Here we have the Hanging Gardens, pride of ancient Babylon and one of the earliest Wonders one can unlock. A wonder is a building with a noticably high production cost that you can not just have in only one city, only a single one can exist of it among all civilizations! Were we to start building it and another leader were to complete it earlier, it would become unavailable for us and all our progress towards it would be discarded. When people speak of a "wonder race" in regards to any Civ game, that's what they mean. If you want these, better make them before anyone else does!
Wonders have an effect that tends to be nation-wide, not just strengthening the city that built it. People like to grade these wonders in effectiveness against each other and to my knowledge, the Hanging Gardens are considered worthwhile no matter your playstyle. You need to be cautious about wonders in Civ 6: A new feature is that a tile within your borders needs to be sacrificed to build a wonder onto. It can no longer be used to gain yields once the wonder has been completed and there is no option to get rid of a wonder, should you think you don't need it any more.



This is mainly what we came for. The tobacco tile will not be especially useful for food production (keep an eye on the children, they'll try to put it in their mouth), but we need to "own" the luxury. More on what it does once we do.



Not much to this. Destroying a marsh through a builder will produce a lump sum of food. The terrain under it will always be grassland I believe, which has less yields but can be traversed so much easier.



We have several sensible, boosted research options now that irrigation is no longer an issue. Mining, archery, writing,...astrology? No, astrology is of the least priority for sure. After almost a minute of thinking, we pick archery. Slingers are just too awful, they need to become archers who are such a valuable defensive and in a few cases even offensive unit.



One click and our builder retires, but not before making a tobacco plantation. Tobacco creates 4 units of "amenities". Amenities are the equivalent of the happiness value of past Civ games. Whenever a city grows to certain sizes (3, 5, 7, 9, and always adding 2), their requirement for amenities increases. Have it too much in the negative, and not only will your yields of that city suffer, you'll be risking a rise of insurgents.

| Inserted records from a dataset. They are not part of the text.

Sb -11.333 6.199 37.829
Sb -5.422 8.126 37.829
Sb -11.333 10.054 37.829
Ni -7.647 0.418 39.027
Ni -1.736 2.345 39.027
Ni -7.647 4.272 39.027
Ni -1.736 6.199 39.027
Ni -7.647 8.127 39.027
Ni -1.736 10.054 39.027
Sb -9.877 0.42 40.227
Sb -3.965 2.347 40.227
Sb -9.877 4.274 40.227
Sb -3.965 6.201 40.227
Sb -9.877 8.129 40.227
Sb -3.965 10.056 40.227
Ni -5.602 0.42 40.465
Ni -11.513 2.347 40.465
Ni -5.602 4.274 40.465
Ni -11.513 6.201 40.465
Ni -5.602 8.129 40.465
Ni -11.513 10.056 40.465
Sb -1.342 0.419 40.67
Sb -7.253 2.346 40.67
Sb -1.342 4.274 40.67
Sb -7.253 6.201 40.67
Sb -1.342 8.128 40.67
Sb -7.253 10.055 40.67
Ni -3.568 0.418 41.898
Ni -9.479 2.345 41.898
Ni -3.568 4.273 41.898
Ni -9.479 6.2 41.898
Ni -3.568 8.127 41.898
Ni -9.479 10.054 41.898
Sb -5.798 0.417 43.107
Sb -11.709 2.344 43.107
Sb -5.798 4.271 43.107
Sb -11.709 6.199 43.107
Sb -5.798 8.126 43.107
Sb -11.709 10.053 43.107
Ni -1.513 0.417 43.204
Ni -7.425 2.344 43.204
Ni -1.513 4.271 43.204
Ni -7.425 6.198 43.204
Ni -1.513 8.126 43.204
Ni -7.425 10.053 43.204
Sb -8.963 0.419 43.715
Sb -3.051 2.346 43.715
Sb -8.963 4.273 43.715
Sb -3.051 6.2 43.715
Sb -8.963 8.128 43.715
Sb -3.051 10.055 43.715
Ni -11.237 0.417 44.511
Ni -5.326 2.344 44.511
Ni -11.237 4.272 44.511
Ni -5.326 6.199 44.511
Ni -11.237 8.126 44.511
Ni -5.326 10.053 44.511

The strained slab of P63/mmc NiSb(10-11) alone (60 Ni and 60 Sb atoms), relaxed in r2SCAN+rVV10:
120
Lattice="0 11.5636 0 -11.823 0 0 0 0 26.88" pbc="T T F"
Sb -10.447 0.409 6.946
Sb -4.536 2.336 6.946
Sb -10.448 4.263 6.946
Sb -4.536 6.191 6.946
Sb -10.447 8.118 6.946
Sb -4.536 10.045 6.946
Ni -6.168 0.409 7.455
Sb -1.815 0.409 7.453
Sb -7.727 2.336 7.453
Ni -0.256 2.336 7.455
Ni -6.168 4.263 7.454
Sb -1.815 4.263 7.453
Sb -7.727 6.191 7.454
Ni -0.256 6.191 7.454
Ni -6.168 8.118 7.454
Sb -1.816 8.118 7.452
Sb -7.727 10.045 7.453
Ni -0.256 10.045 7.454
Ni -4.021 0.409 8.666
Ni -9.932 2.337 8.667
Ni -4.021 4.264 8.666
Ni -9.932 6.191 8.666
Ni -4.021 8.119 8.667
Ni -9.932 10.046 8.667
Sb -6.242 0.41 9.913
Sb -0.331 2.337 9.913
Sb -6.243 4.264 9.912
Sb -0.331 6.191 9.912
Sb -6.243 8.119 9.912
Sb -0.331 10.046 9.912
Ni -1.951 0.41 10.125
Ni -7.862 2.337 10.124
Ni -1.951 4.264 10.125
Ni -7.863 6.192 10.125
Ni -1.951 8.119 10.124
Ni -7.863 10.046 10.125
Sb -9.525 0.41 10.326
Sb -3.614 2.337 10.325
Sb -9.526 4.264 10.325
Sb -3.614 6.192 10.325
Sb -9.526 8.119 10.325
Sb -3.614 10.046 10.325
Ni -11.732 0.409 11.587
Ni -5.82 2.337 11.587
Ni -11.732 4.264 11.587
Ni -5.82 6.191 11.587
Ni -11.732 8.118 11.587
Ni -5.82 10.046 11.587
Sb -2.155 0.41 12.761
Sb -8.066 2.337 12.761
Sb -2.155 4.265 12.761
Sb -8.066 6.192 12.761
Sb -2.155 8.119 12.761
Sb -8.066 10.046 12.761
Ni -9.702 0.41 13.01
Ni -3.79 2.337 13.01
Ni -9.702 4.264 13.01
Ni -3.79 6.192 13.01
Ni -9.702 8.119 13.01
Ni -3.79 10.046 13.01
Sb -5.427 0.409 13.258
Sb -11.338 2.337 13.258
Sb -5.427 4.264 13.258
Sb -11.338 6.191 13.258
Sb -5.427 8.118 13.258
Sb -11.338 10.046 13.258
Ni -7.652 0.41 14.457
Ni -1.741 2.337 14.457
Ni -7.652 4.264 14.457
Ni -1.741 6.191 14.457
Ni -7.652 8.118 14.457
Ni -1.741 10.046 14.457
Sb -9.882 0.411 15.657
Sb -3.971 2.339 15.657
Sb -9.882 4.266 15.657
Sb -3.971 6.193 15.657
Sb -9.882 8.12 15.657
Sb -3.971 10.048 15.657
Ni -5.607 0.411 15.894
Ni -11.518 2.339 15.894
Ni -5.607 4.266 15.894
Ni -11.518 6.193 15.894
Ni -5.607 8.12 15.894
Ni -11.518 10.048 15.894
Sb -1.347 0.411 16.1
Sb -7.259 2.338 16.1
Sb -1.347 4.265 16.1
Sb -7.259 6.193 16.1
Sb -1.347 8.12 16.1
Sb -7.259 10.047 16.1
Ni -3.573 0.41 17.327
Ni -9.484 2.337 17.327
Ni -3.573 4.264 17.327
Ni -9.484 6.192 17.327
Ni -3.573 8.119 17.327
Ni -9.484 10.046 17.327
Sb -5.803 0.409 18.537
Sb -11.714 2.336 18.537
Sb -5.803 4.263 18.537
Sb -11.714 6.191 18.537
Sb -5.803 8.118 18.537
Sb -11.714 10.045 18.537
Ni -1.518 0.408 18.633
Ni -7.43 2.336 18.633
Ni -1.518 4.263 18.633
Ni -7.43 6.19 18.633
Ni -1.518 8.117 18.633
Ni -7.43 10.045 18.633
Sb -8.968 0.41 19.144
Sb -3.056 2.338 19.144
Sb -8.968 4.265 19.144
Sb -3.056 6.192 19.144
Sb -8.968 8.12 19.144
Sb -3.056 10.047 19.144
Ni -11.243 0.409 19.941
Ni -5.331 2.336 19.941
Ni -11.243 4.264 19.941
Ni -5.331 6.191 19.941
Ni -11.243 8.118 19.941
Ni -5.331 10.045 19.941

Relaxed surfaces of Gd2Mo3O12 (P-421m)

Miller indices refer to the conventional cell with roughly a = 7.4 Å, c = 10.7 Å. A slab's termination, or an adsorbate's site, needn't be the most stable one. Unless it was free, the lattice is the bulk crystal's, which may come from another functional.

A (102) slab (12 Gd, 18 Mo and 72 O atoms), relaxed in r2SCAN with the first 70 atoms held:
102
Lattice="7.4368 0 0 0 18.3049 0 0 0 32.58" pbc="T T F"
O 2.771 7.379 11.945
O 2.266 10.389 12.025
O 6.489 14.301 11.965
Gd 1.394 14.967 12.126
O 7.422 6.699 12.249
O 3.418 2.654 12.52
Mo 0 0.177 13.039
O 0.301 16.746 13.026
Mo 1.544 6.663 13.053
O 0.947 12.762 13.07
O 2.041 5.029 13.448
O 5.395 5.052 13.431
Mo 2.175 11.483 13.392
O 3.733 12.256 13.616
O 1.403 1.017 13.694
O 5.17 8.029 13.718
Gd 6.042 12.701 13.752
O 6.033 0.528 14.045
O 2.315 15.109 14.2
Gd 2.324 2.937 14.493
O 1.452 7.608 14.527
O 0.014 3.382 14.629
O 5.122 14.62 14.551
O 1.677 10.585 14.814
O 5.76 10.609 14.797
Mo 5.893 4.155 14.853
O 4.666 2.876 15.175
Mo 5.262 8.974 15.192
Mo 3.718 15.46 15.206
O 4.019 17.197 15.219
O 7.136 12.984 15.725
O 3.704 8.938 15.996
Gd 5.113 0.67 16.119
O 5.985 5.248 16.22
O 2.771 1.336 16.28
O 6.489 8.259 16.3
O 2.266 4.346 16.36
Gd 1.394 8.924 16.461
O 7.422 0.656 16.584
O 3.418 14.916 16.855
Mo 1.544 0.621 17.388
O 0.947 6.719 17.405
O 0.301 10.703 17.361
Mo 0 12.439 17.374
Mo 2.175 5.44 17.727
O 2.041 17.291 17.783
O 5.395 17.314 17.766
O 3.733 6.213 17.951
O 1.403 13.279 18.029
O 5.17 1.987 18.052
Gd 6.042 6.658 18.086
O 6.033 12.791 18.38
O 2.315 9.066 18.535
Gd 2.324 15.199 18.828
O 1.452 1.565 18.862
O 5.122 8.578 18.886
O 0.014 15.644 18.964
O 1.677 4.542 19.149
O 5.76 4.566 19.132
Mo 5.893 16.417 19.188
Mo 5.262 2.931 19.527
Mo 3.718 9.418 19.541
O 4.666 15.138 19.51
O 4.019 11.154 19.554
O 7.136 6.941 20.06
O 3.704 2.895 20.331
Gd 5.113 12.933 20.454
O 6.489 2.216 20.635
O 2.771 13.598 20.615
O 5.985 17.511 20.555
O 1.857 16.343 7.445
O 0.116 18.135 8.777
Mo 1.644 17.169 8.902
O 3.206 17.972 9.301
O 5.471 15.704 9.556
Gd 5.538 18.27 9.81
O 4.803 2.037 10.02
O 2.227 3.239 10.034
O 1.311 15.958 10.207
Mo 3.711 3.192 10.843
O 4.426 4.871 10.801
Mo 5.16 15.347 11.221
O 7.069 0.702 11.405
O 3.593 14.563 11.478
O 5.099 16.997 11.817
Gd 5.04 6.603 11.931
Gd 1.321 2.992 20.649
O 1.381 10.903 20.763
O 7.312 13.337 21.101
O 3.35 8.892 21.175
Mo 1.442 12.553 21.358
Mo 7.428 6.403 21.737
O 0.707 4.723 21.779
O 5.028 11.943 22.373
O 5.944 6.356 22.546
O 1.084 7.558 22.56
Gd 1.819 9.63 22.769
O 1.751 12.196 23.023
O 6.923 9.928 23.277
Mo 5.362 10.731 23.677
O 3.833 9.765 23.802
O 5.575 11.555 25.135

A (201) slab (20 Gd, 30 Mo and 120 O atoms), relaxed in r2SCAN with the first 66 atoms held:
170
Lattice="7.4368 0 0 0 22.5987 0 0 0 34.3949" pbc="T T F"
O 1.403 8.693 13.739
Mo 5.262 3.539 13.896
O 4.666 11.065 13.88
O 2.266 12.949 14.003
O 1.452 2.039 14.139
Gd 6.042 15.834 14.085
O 3.733 15.391 14.23
O 6.033 8.495 14.307
Mo 2.175 14.631 14.492
O 3.704 3.972 14.574
O 0.301 6.201 14.675
O 2.041 21.907 14.74
O 5.395 21.917 14.713
Gd 1.394 4.228 14.962
O 6.489 3.592 15.214
O 3.418 19.431 15.348
O 7.136 17.201 15.536
O 2.771 10.441 15.67
Gd 5.113 9.805 15.921
O 5.76 14.724 16.144
O 4.019 7.832 16.209
O 1.677 14.715 16.171
O 7.422 10.061 16.31
Mo 5.893 22.001 16.392
O 2.315 5.538 16.577
O 5.17 11.994 16.745
O 0.014 21.24 16.654
Gd 2.324 20.798 16.799
O 5.985 1.084 16.881
O 0.947 2.968 17.003
Mo 1.544 10.494 16.988
O 5.122 5.34 17.145
Mo 3.718 6.405 17.197
Mo 0 17.704 17.197
O 1.403 18.768 17.25
Mo 5.262 13.615 17.407
O 4.666 21.141 17.392
O 2.266 0.426 17.514
Gd 6.042 3.311 17.596
O 1.452 12.115 17.65
O 3.733 2.868 17.741
O 6.033 18.57 17.818
Mo 2.175 2.108 18.003
O 3.704 14.048 18.085
O 5.395 9.394 18.224
O 0.301 16.277 18.186
O 2.041 9.384 18.251
Gd 1.394 14.304 18.474
O 6.489 13.667 18.725
O 3.418 6.908 18.859
O 7.136 4.678 19.047
O 2.771 20.517 19.181
Gd 5.113 19.88 19.433
O 1.677 2.192 19.682
O 5.76 2.201 19.655
O 4.019 17.908 19.72
O 7.422 20.137 19.821
Mo 5.893 9.478 19.903
O 2.315 15.614 20.088
O 0.014 8.717 20.165
Gd 2.324 8.275 20.31
O 5.17 22.069 20.256
O 5.985 11.16 20.392
O 0.947 13.044 20.514
Mo 1.544 20.57 20.499
O 5.122 15.416 20.656
O 5.48 1.804 7.694
O 7.064 20.154 8.321
O 3.018 12.942 8.839
O 4.591 10.375 8.985
O 0.113 12.494 8.959
Gd 5.276 12.449 9.123
O 2.476 8.488 9.174
Mo 5.937 1.854 9.325
O 5.538 17.449 9.293
O 0.167 1.241 9.538
O 5.297 14.647 9.557
Mo 1.57 13.02 9.848
O 5.809 3.53 9.873
O 5.096 7.677 9.921
Mo 3.898 9.006 9.934
Mo 0.191 20.189 9.913
Gd 2.37 0.743 9.994
O 1.631 21.288 9.954
O 0.699 5.3 10.07
O 4.729 0.788 10.244
O 2.337 2.934 10.393
O 1.315 14.68 10.39
Mo 5.184 16.217 10.394
O 0.698 18.537 10.426
Gd 5.911 5.737 10.646
O 3.549 5.484 10.754
Mo 2.048 4.597 10.963
O 3.545 16.45 11.044
O 6.348 20.863 10.963
O 1.858 11.997 11.248
O 5.515 12.025 11.272
Gd 1.334 16.728 11.501
O 3.487 9.563 11.595
O 6.424 16.24 11.745
O 7.081 7.139 12.034
O 2.835 0.404 12.174
Gd 5.22 22.26 12.344
O 1.601 4.552 12.667
O 5.715 4.701 12.666
O 4.009 20.375 12.688
O 0.041 0.03 12.769
Mo 5.954 11.937 12.982
O 2.213 18.143 13.068
O 5.202 1.93 13.191
Gd 2.357 10.701 13.193
O 0.03 11.112 13.238
Mo 1.58 0.432 13.488
O 0.938 15.489 13.489
O 6.092 13.574 13.566
O 5.038 17.852 13.62
Mo 7.432 7.628 13.685
Mo 3.667 18.947 13.672
Mo 7.385 5.162 20.723
Mo 3.714 16.481 20.71
O 1.32 6.257 20.775
O 2.374 10.535 20.827
Mo 5.299 1.078 20.907
O 4.656 8.62 20.906
O 3.748 12.997 21.158
Gd 6.075 13.407 21.202
O 1.484 22.179 21.204
O 5.931 5.965 21.327
Mo 2.235 12.171 21.413
O 3.76 1.48 21.626
O 0.291 3.733 21.707
O 1.997 19.407 21.729
O 5.319 19.556 21.728
Gd 1.501 1.849 22.051
O 6.553 1.106 22.221
O 3.363 16.97 22.361
O 2.706 7.868 22.65
O 7.207 14.544 22.8
Gd 5.053 7.38 22.894
O 1.796 12.081 23.123
O 5.577 12.111 23.147
O 7.263 7.659 23.35
O 2.63 3.245 23.433
Mo 5.767 19.511 23.432
O 7.268 18.625 23.641
Gd 2.193 18.372 23.749
O 4.417 5.571 23.969
Mo 1.466 7.89 24
O 5.034 9.428 24.005
O 6.055 21.175 24.001
O 1.01 0.722 24.151
O 4.417 18.808 24.325
Gd 6.089 0.767 24.401
O 5.35 2.82 24.441
Mo 3.91 3.919 24.482
Mo 5.289 11.088 24.547
Mo 0.182 15.101 24.461
O 1.379 16.432 24.473
O 2.092 20.579 24.521
O 1.58 9.458 24.84
O 3.885 0.269 24.857
O 1.819 6.656 25.1
Mo 2.219 22.255 25.07
O 6.197 15.617 25.223
Gd 1.558 11.657 25.272
O 3.832 11.614 25.436
O 0.877 13.732 25.409
O 6.738 11.166 25.556
O 3.347 3.954 26.074
O 1.763 22.304 26.701
Relaxed point defects in Sc2O3 (R-3c)

Each is one defect in a periodic cell, named by the atoms that it adds and removes. Nearby atoms may have rearranged, and its site needn't be the most stable one. Unless it was free, the lattice is the bulk crystal's, which may come from another functional.

One interstitial Cl atom (ClO48Sc32, charge +3), loosely relaxed in r2SCAN:
81
Lattice="-5.3327 -9.2364 0 -10.6653 0 0 -5.3327 -3.0788 -9.4811" pbc="T T T"
Sc -8 -4.621 -9.386
Sc -16.022 -9.261 -9.118
Sc -10.631 -9.248 -9.12
Sc -13.34 -4.587 -9.117
O -12.621 -9.261 -8.429
O -15.038 -7.532 -8.429
O -12.335 -6.305 -8.432
O -14.906 -10.779 -8.297
O -9.576 -10.779 -8.296
O -17.876 -9.412 -8.295
O -9.879 -7.523 -8.295
O -15.21 -4.797 -8.296
O -12.542 -2.906 -8.296
O -7.002 -6.016 -8.161
O -9.707 -4.786 -8.161
O -7.29 -3.06 -8.159
Sc -8.007 -7.732 -7.47
Sc -10.689 -3.055 -7.468
Sc -5.299 -3.074 -7.471
Sc -13.331 -7.7 -7.201
Sc -18.665 -10.776 -6.784
Sc -13.355 -10.731 -6.778
Sc -15.947 -6.162 -6.778
Sc -10.693 -6.202 -6.777
Sc -7.999 -4.62 -6.513
O -16.782 -10.912 -5.953
O -11.454 -10.917 -6.002
O -8.824 -9.079 -5.952
O -17.057 -7.716 -6.002
O -8.833 -6.352 -5.958
O -11.485 -4.464 -6.002
O -6.082 -4.476 -5.96
O -14.391 -3.103 -5.951
O -9.082 -3.032 -5.958
O -14.121 -9.077 -5.869
O -11.744 -7.693 -5.869
O -14.131 -6.327 -5.868
Sc -10.687 -9.264 -5.051
Sc -16.01 -9.205 -5.052
Sc -13.297 -4.626 -5.052
Sc -8.05 -7.745 -4.496
Sc -5.266 -3.104 -4.499
Sc -10.68 -3.01 -4.498
Sc -13.332 -7.7 -4.292
O -6.932 -9.225 -3.593
O -9.87 -7.861 -3.554
O -7.096 -6.169 -3.563
O -9.788 -4.613 -3.551
Cl -7.997 -4.619 -3.556
O -4.257 -4.619 -3.554
O -12.52 -3.242 -3.594
O -7.116 -3.078 -3.567
O -9.871 -1.377 -3.554
O -4.548 -1.395 -3.593
O -12.265 -9.254 -3.516
O -15.21 -7.847 -3.515
O -12.52 -5.998 -3.517
Sc -2.668 -1.542 -2.819
Sc -10.677 -6.225 -2.615
Sc -5.265 -6.138 -2.614
Sc -8.051 -1.495 -2.615
Sc -10.679 -9.271 -2.059
Sc -16.02 -9.21 -2.059
Sc -13.298 -4.615 -2.06
O -14.154 -9.399 -1.158
O -8.789 -9.4 -1.24
O -11.448 -7.562 -1.158
O -9.083 -6.208 -1.151
O -14.39 -6.135 -1.156
O -6.082 -4.763 -1.152
O -8.831 -2.886 -1.152
O -3.463 -2.913 -1.241
O -11.745 -1.546 -1.24
O -6.123 -7.56 -1.108
O -11.483 -4.776 -1.109
O -6.393 -1.527 -1.111
Sc -7.999 -4.62 -0.59
Sc -13.331 -7.697 -0.326
Sc -8.023 -7.743 -0.331
Sc -5.279 -3.078 -0.332
Sc -10.692 -3.038 -0.333

One interstitial Cl atom (ClO48Sc32, charge +5), loosely relaxed in r2SCAN:
81
Lattice="-5.3327 -9.2364 0 -10.6653 0 0 -5.3327 -3.0788 -9.4811" pbc="T T T"
Sc -7.998 -4.62 -9.433
Sc -16.025 -9.253 -9.119
Sc -10.636 -9.255 -9.122
Sc -13.333 -4.585 -9.122
O -12.623 -9.253 -8.406
O -15.031 -7.532 -8.406
O -12.34 -6.307 -8.408
O -14.915 -10.771 -8.311
O -9.584 -10.774 -8.295
O -17.868 -9.407 -8.296
O -9.88 -7.534 -8.31
O -15.2 -4.791 -8.311
O -12.541 -2.915 -8.295
O -6.999 -6.019 -8.188
O -9.711 -4.79 -8.188
O -7.289 -3.055 -8.189
Sc -8.01 -7.724 -7.484
Sc -10.68 -3.059 -7.483
Sc -5.306 -3.078 -7.486
Sc -13.332 -7.699 -7.118
Sc -18.666 -10.777 -6.789
Sc -13.364 -10.724 -6.793
Sc -15.933 -6.159 -6.792
Sc -10.7 -6.217 -6.791
Sc -7.999 -4.62 -6.576
O -11.493 -10.963 -5.954
O -17.077 -7.658 -5.952

W 9.862 0.001 9.627
W 13.152 -0.001 9.609
W 4.907 2.845 9.58
W 8.214 2.847 9.627
W 11.51 2.847 9.627
W 14.817 2.845 9.58
W -3.27 5.662 9.593
W 3.27 5.663 9.592
W 6.568 5.69 9.629
W 9.862 5.695 9.641
W 13.156 5.691 9.629
W -1.645 8.533 9.625
W 1.645 8.533 9.625
W 4.931 8.535 9.643
W 14.793 8.535 9.643
W -6.579 11.396 9.648
W -3.29 11.384 9.643
W 0 11.382 9.638
W 3.29 11.384 9.642
W 6.58 11.396 9.648
W 9.862 11.399 9.649
W -4.934 14.236 9.624
W -1.645 14.232 9.633
W 1.645 14.232 9.633
W 4.934 14.236 9.623
W -8.235 14.265 9.616
W 8.235 14.265 9.616
W 8.219 8.542 9.65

Insurgents are a sudden crop up of barbarian troops, already within your city borders. A city with a surplus of amenities will be a little more productive than usual.
Of the 4 amenity units our tobacco provides, each city can only receive 1. Shining Needle Castle cannot get +4 amenities through smoking alone, but when we set up another city, it will automatically benefit from the tobacco, until we have too many cities to pass it around to all.



On the screen for managing citizens, we click on the tile where the plantation is, putting a secure little lock on the symbol. Usually, the tiles are worked that the computer calculates as the most sensible, but you can overwrite this, saying something specific has to be worked. Our plan here is that there is an additional point of faith tied to the tobacco. We want to reach the pantheon threshold soon. After that, we may remove the order to prioritize working the tobacco.

Turn 33 - 2.720 B.C.

Our third civic did not take long to get. The Kobito culture well (I guess we're making this a verb now):



We already heard about Thomas Hobbes, Adam Smith is someone from a similar field of philosophy and often mentioned in succession, even though they lived more than a century apart. "The Wealth of Nations" is considered his greatest work, and although I haven't read it, we can assume the quote is from that piece.
Foreign trade introduces the mechanic of trade routes to the game, the advancements you gain from it mostly have to do with it.



Get many trade routes and you can get rich quick with this policy. Our current number is naturally 0 out of a possible 1. This card would do literally nothing at this moment and equipping it would be foolish. We shall still keep its existence in mind.



Warfare on sea rarely happens in the early game, but should you want to make it, this would be your ticket. We own no naval technologies so far and don't even have coastal cities or the ability to build harbors. Useless at the moment.



Ah, traders. They are a civilian unit like builders and a very good one to get. You don't move these around the map, instead, you define a starting city and destination to each. Depending on where it goes, it will create certain yields.
It's generally advisable to have as many or close to as many traders as your trade route limit allows.
"Automatically creates Roads while it travels" - Now this is an interesting quirk. In Civ 5, building roads was an order you would give to your workers. You'd like to assume Civ 6 builders do everything workers did, but here's another difference: Traders and their trade routes are the ones who make roads along their way. Military engineers can do it too, but it'll be a while until we have those.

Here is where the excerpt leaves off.